In a lengthy interview last week, Kilmartin outlined his ambitious legislative agenda for 2011. All of the proposed bills will require a hearing before they come up for a vote. Some measures are mirror images of bills that Kilmartin tried to get enacted when he was a House member. Others incorporate initiatives his Democratic predecessor, Patrick C. Lynch, tried to push through. But some of the bills are newly minted and stem from what Kilmartin sees as flaws in Rhode Island's legal landscape as well as a heap of societal issues.

The bills would require licensure of personal care attendants who help the elderly and disabled in their homes, broaden the reach of current state laws aimed at Internet crime, and add a new arsenal of offenses that prosecutors could charge when going after corrupt public officials.

Kilmartin is also proposing legislation that by July of this year - the US government deadline - would put Rhode Island in compliance with the federal Sex Offender Registration and Notification Act sex-offender registration laws (SORNA) -- an initiative that Lynch, his predecessor, said was too costly for the state to contemplate doing in such a short time span but which Kilmartin claims can be accomplished without additional cost to the state.

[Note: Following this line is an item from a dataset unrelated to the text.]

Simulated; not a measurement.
{"formula": "AgAlS1.5Se0.5", "space_group": "I-42d", "property": "random alloy", "of": {"alloy": "AgAl(S1-xSex)2", "x": 0.25}, "method": {"name": "r²SCAN on a special quasirandom cell of 96 atoms, at 0 K and without the entropy of mixing; the gap is HSE06's without spin–orbit coupling, self-consistent on one k-point, plus what a dense mesh adds in the end members, and with degenerate band edges averaged", "program": "The DFT code, and icet 4.0 for the arrangement", "known_error": "In our tests on 14 alloys of tetrahedral semiconductors, the gap (with spin–orbit coupling, where that was calculated) was on average 0.2 eV narrower than the measured one (mostly at low temperature); outside the nitrides the bowing was on average 0.1 eV off, and usually too small; and six alloys' interaction parameters lay on average 0.03 eV from those fitted to phase diagrams, usually above."}, "notes": ["The gap with spin–orbit coupling is HSE06's, less the 0.02 eV that the coupling takes from the end members' gaps in r²SCAN, in proportion.", "The distances are means over each shared site's 4 nearest atoms.", "The formation energy is relative to fcc Ag, fcc Al, orthorhombic S₈ and trigonal Se."], "values": {"band_gap_eV": 2.85, "band_gap_with_spin_orbit_eV": 2.83, "gap_type": "direct", "valence_top_at": "Γ", "conduction_bottom_at": "Γ", "bowing_at_this_x_eV": 0.52, "end_members_gaps_in_this_structure_eV": {"AgAlS2": 3.16, "AgAlSe2": 2.31}, "mixing_energy_meV_per_atom": 4.1, "interaction_parameter_eV_per_shared_site": 0.044, "formation_energy_eV_per_atom": -0.865, "density_g_per_cm3": 4.19, "volume_Å3_per_atom": 22.01, "volume_above_vegards_law_percent": -0.2, "mean_nearest_neighbour_distances_Å": {"Ag–S": 2.57, "Ag–Se": 2.67, "Al–S": 2.26, "Al–Se": 2.38}}, "structure": {"cell": {"a": 5.796, "c": 10.485}, "sites": [["Ag", "4a", 0, 0, 0], ["Al", "4b", 0, 0, 0.5], [{"S": 0.75, "Se": 0.25}, "8d", 0.2931, 0.25, 0.125]], "relaxed_in": "r²SCAN", "starting_structure": "one between the relaxed AgAlS2 and AgAlSe2, both begun in the structure of AgAlS2, which is a measured one from the Crystallography Open Database"}, "ground_state": {"method": "r²SCAN", "program": "dft", "energy_above_hull_meV_per_atom": 4}, "notes_on_the_results": {"notes": ["The structure is the supercell's average, in AgAlS2's symmetry, and the atoms lie up to 0.23 Å from its sites. A learned potential took the relaxation's first steps, and DFT finished it.", "Another structure of this formula, one from OQMD in space group C2, lies 1 meV per atom below the crystal, which counts as a tie, and has nearly the same volume."]}, "run_times": {"this_property": ["r²SCAN single point, 6 runs (8 atoms): from 5 s (245 k-points) to 20 s (96 k-points) on 4 vCPUs (AMD EPYC), summing to 72 s.", "r²SCAN relaxation, 2 runs (8 atoms, 75 k-points, 4 steps): 5 to 14 s each on 4 vCPUs (AMD EPYC).", "r²SCAN relaxation (96 atoms, 2×2×2 k-mesh, 4 steps): 1.8 min on 16 vCPUs (AMD EPYC).", "r²SCAN single point with band energies, 6 runs (8 atoms): from 5 s (75 k-points, bands at 39 k-points) to 16 s (75 k-points, bands at 49 k-points) on 4 vCPUs (AMD EPYC), summing to 51 s.", "r²SCAN single point with band energies (96 atoms, 1 k-point, bands at 9 k-points): 67 s on 16 vCPUs (AMD EPYC).", "The learned potential PET-MAD, first guess at the structure, which DFT may not use (8 atoms): 10 s on 4 vCPUs (AMD EPYC).", "The learned potential PET-MAD, relaxations of the shaken end members, with the choice of their supercell (96 atoms): 66 s on 4 vCPUs (AMD EPYC).", "HSE06 single point with band energies, 4 runs (8 atoms, bands at 4 k-points): from 19 s to 34 s (both of those: 12 k-points) on 16 vCPUs (AMD EPYC), summing to 1.9 min.", "icet and the learned potential PET-MAD, search for a special quasirandom structure, and its relaxation to start DFT from (96 atoms): 37 s on 4 vCPUs (Intel Xeon).", "r²SCAN+SOC single point with band energies, 2 runs (8 atoms, 12 k-points, bands at 4 k-points): 16 to 26 s each on 4 vCPUs (AMD EPYC).", "HSE06 single point with unfolded bands (96 atoms, 1 k-point, bands at 3 k-points): 36 min on 16 vCPUs (AMD EPYC).", "Together these used 11 vCPU-hours.", "Its runs, timed or not, include those on its pure end members."]}}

Amy Kempe, spokeswoman for Kilmartin, said that if the state did not comply by the deadline, Rhode Island could lose up to $650,000 annually in federal funding for justice initiatives on the state and local level which she said would be more than it would cost to implement the SORNA mandates. "And if we implement the act, the state police have been assured they'd receive $200,000 to establish the web-based notification process," she said.

SORNA contains some provisions that have been controversial nationally - including the requirement that certain juvenile sex offenders who are adjudicated in the Family Court - register on an Internet database, and retroactive registration requirements for some offenders who were convicted and punished for sex crimes years ago.
One of the bills Kilmartin has submitted is aimed at attacking the state's huge problem with drunken drivers. According to the National Highway Traffic Safety Administration, 40 percent of 2009 highway driving fatalities in Rhode Island involved drivers who were alcohol-impaired, 25 percent above the national average.